## WORK ORDER
According to the text on the Likert Scale question type, what is the maximum number of characters allowed for each anchor label?

The Likert Scale question type asks respondents to pick a number on a single, anchored scale, typically running from disagreement to agreement or from "never" to "always". Unlike the Matrix, which puts several statements in a grid, Likert Scale shows one statement at a time with a clean, evenly spaced numeric scale.

When to use

  • Single-statement agreement checks ("I would recommend this product to a friend").
  • Frequency questions ("How often do you use this feature?").
  • Satisfaction or importance ratings on one item at a time.
  • Quick pulse questions inside a longer survey, where a grid would feel heavy.

If you need to rate the same scale across several statements in one question, use Matrix instead.

Question settings

  • Mandatory: Toggle to require an answer before the respondent can move on.
  • Scale range: Pick the start number (0 or 1) and the end number (5 through 10) using the two dropdowns separated by to. A 1 to 5 Likert is the classic five-point scale. A 0 to 10 setup mirrors NPS without the segmentation.
  • Scale labels: Three short anchor labels (max 24 characters each) that describe the start, mid, and end of the scale. Common pairs are "Strongly disagree → Neutral → Strongly agree" or "Never → Sometimes → Always".
  • Media: Add an image or video above the question with Media upload.
  • Layout & design: Adjust layout and styling under Layout design.
  • Proceed button text: Customize the CTA on this step (e.g., "Next", "Continue").

Respondent preview

Respondents see a horizontal row of numbered tiles from your minimum to your maximum. The three anchor labels sit underneath the row: the start label on the left, the mid label in the centre, and the end label on the right. Tapping a number selects it.

Mobile behavior

On phones, the number tiles wrap onto multiple lines so the touch targets stay finger-friendly. The three anchor labels stack above the tiles as a small legend (e.g., 1 → Strongly disagree, 3 → Neutral, 5 → Strongly agree) instead of sitting underneath, so respondents always know what each end of the scale means without horizontal scrolling.

## DATASET EXCERPTS
Calculated properties

* Ca2InGaO5 (Ima2): hybrid DFT (HSE06) calculated energy gap 3.1 eV
* Li2Ga2TiGeO8 (11-20) (R3): DFT (r2SCAN) (remark: may be polar) specific surface energy 1.4 J m⁻²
* Fe4Ni2InGa [P-4m2]: MS-B86bl density of states within about 0.2 eV of the Fermi energy 0.515 states/eV per atom, spin polarization ratio near the Fermi energy -12.94 %, maximum spin magnetic moment on a single atom 2.812 μ_B
* Pb2Sn2AsSb3 [C2/m]: r2SCAN meta-GGA ΔE_f 0.0 eV/atom
* PtPdNiGa [Pmmm]: DFT-LDA average volume per atom 13 Å^3/atom
* alpha-PbO [P4/nmm], +2.25% shear strain between [100] and [001]: r2SCAN+rVV10 effective mass of electrons 0.33 mₑ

Formula	Symmetry	Method	Result
orthorhombic Zr6Si	Fmmm	r2SCAN meta-GGA	signed distance to the hull of all other phases (positive above) 34 meV per atom; cohesive energy (E_coh) 5.86 eV atom⁻¹
Cu2MnSnO4	C2/m	r²SCAN+U	signed distance to the hull of all other phases (positive above) 50 meV per atom
rhombohedral CuGe3	R-3m	r2SCAN meta-GGA	signed distance to the hull of all other phases (positive above) 41 meV per atom; N(EF) 0.21 per eV per atom
orthorhombic magnesium selenide (MgSe)	Pnma	r2SCAN meta-GGA	signed distance to the hull of all other phases (positive above) 63 meV per atom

| crystal | symmetry | system | functional | density of states within about 0.4 eV of the Fermi level [states/eV per atom] | spin polarisation near the Fermi level [%] | net spin moment of the cell [μB] | largest spin moment on one atom [μB] |
|---|---|---|---|---|---|---|---|
| BaVNiAs2 | I-4m2 | Co substituting for Ni, 1 in 5 | GGA-PBEsol | 0.653 | 35.38 | 4.461 | 0.987 |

DFT results

SnPb4Se4Te [#160]
functional: r2SCAN+rVV10
remark: doubtful
hole eff. mass (directional harmonic avg.): 0.106 m0

Rb2InLuS4 [P2/m]
functional: LDA
hole eff. mass (directional harmonic avg.): 0.511 m0

Cu2CdHfSe2Te2 [#42]
functional: AM05
remark: doubtful
hole eff. mass (directional harmonic avg.): 0.620 m0

Mg2LiGaS4 [#121]
functional: PBEsol
hole eff. mass (directional harmonic avg.): 0.702 m0
G_VRH: 19.20 GPa
Young's modulus E in the Hill approximation: 51.20 GPa
C11: 66.81 GPa
C12: 39.69 GPa

AlInV2O8 [#12]
functional: MGGAC
remark: doubtful
hole eff. mass (directional harmonic avg.): 2.060 m0

MgCdHgS3 [#8]
functional: PBEsol
hole eff. mass (directional harmonic avg.): 0.339 m0
G_VRH: 16.99 GPa
Young's modulus E in the Hill approximation: 46.54 GPa
Hill-averaged Poisson ratio: 0.369
longitudinal wave velocity of the polycrystalline aggregate: 4.063 km s⁻¹

Ba2ZnTe2F2 [P-4m2]
functional: AM05
hole eff. mass (directional harmonic avg.): 0.644 m0

Li6AsSb [P-6m2]
functional: LDA+SOC
remark: doubtful: the gap is so narrow that the bands may be inverted
hole eff. mass (directional harmonic avg.): 0.346 m0

TiSiO4 [#109]
functional: PBEsol
hole eff. mass (directional harmonic avg.): 1.547 m0
maximum phonon frequency at Γ (simulation cell): 872.4 1/cm

Ba3Ca3SeS5 [#8]
functional: HSE06
hole eff. mass (directional harmonic avg.): 0.568 m0
ΔE_mix vs. R-3m BaCaS2 and R-3m BaCaSe2: 4.104 meV/atom

SrCaNBr [#186]
functional: r2SCAN+D4
remark: doubtful
hole eff. mass (directional harmonic avg.): 3.143 m0

YIn2AlN4 [#65]
functional: r²SCAN
remark: doubtful: two programs disagree under PBEsol
hole eff. mass (directional harmonic avg.): 0.466 m0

{"formula": "InSe", "case": "two-dimensional crystal", "xc": "PBE+D4", "computed band gap [eV]": 1.62}
{"formula": "Ge", "case": "two-dimensional crystal", "xc": "DFT-PBEsol", "remark": "doubtful", "work function [eV]": 4.57}
{"formula": "Co2GeSi", "sg": "No. 4", "xc": "HSE03", "computed band gap [eV]": 0.00}
{"formula": "Sr2CrCoO6", "sg": "P4/mmm", "xc": "SevenNet-0 (machine-learned potential)", "volume [Å³/atom]": 11.8}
## SrMo₂Ge₂C [P4/mmm]
MACE-MPA-0 (machine-learned potential) results
highest zone-centre vibration of the computed cell: 565.3 cm⁻¹

## ordered Al₀.₅Ga₀.₅PTe₃Se [P1]
DFT (PBEsol) results
volume: 29.5 Å³/atom

## GaBAsSb [Pmm2], P = 6 GPa
DFT-LDA results
density of states within about 0.2 eV of the Fermi level: 0.050 states/eV per atom

## Sr₃PN [Cm]
PBE0 results
volume: 27.6 Å³/atom

## NaCd2AlS4 [I-42m]
HSE06 hybrid DFT results
theoretical band gap: 3.09 eV

## TiSn [P6₃/mmc], same cell size and shape as TiGe
HISS results
density of states within about 0.2 eV of the Fermi level: 0.266 states/eV per atom
mean Fermi velocity: 4.882 10⁵ m/s

## ZrPtGa [P63/mmc]
DFT (PBEsol) results
density of states within about 0.2 eV of the Fermi level: 0.510 states/eV per atom
shear modulus (Hill average): 66.75 GPa
Young's modulus (Hill average): 176.5 GPa
elastic constant C11: 318.3 GPa
elastic constant C12: 136.0 GPa
elastic constant C13: 113.4 GPa

## distrontium copper trioxide [Immm], +2.4% equibiaxial strain in (001)
DFT-LDA results
density of states within about 0.2 eV of the Fermi level: 0.116 states/eV per atom

## Ba₂MgSi [Amm2]
r2SCAN meta-GGA results
density: 3.610 g/cm³
mean distance to the nearest neighbour: 3.142 Å
lattice constant a: 4.710 Å
lattice constant b: 5.051 Å
lattice constant c: 12.64 Å
mean distance from the Mg site to its 2 nearest neighbours: 2.734 Å

## Nb₂VCuAu [I4mm]
r2SCAN meta-GGA results
volume: 15.7 Å³/atom

## AuGaS₂ [I4̄2d]
MACE-MPA-0 (machine-learned potential) results
lowest optical phonon at the zone centre (negative if imaginary): -28.40 cm⁻¹

## BaSrLa2Se6 [Cm]
optB88-vdW results
remark: doubtful
hole mass (harmonic mean over directions): 1.089 m_e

## RESPONSE TO THIS EXERCISE
24 characters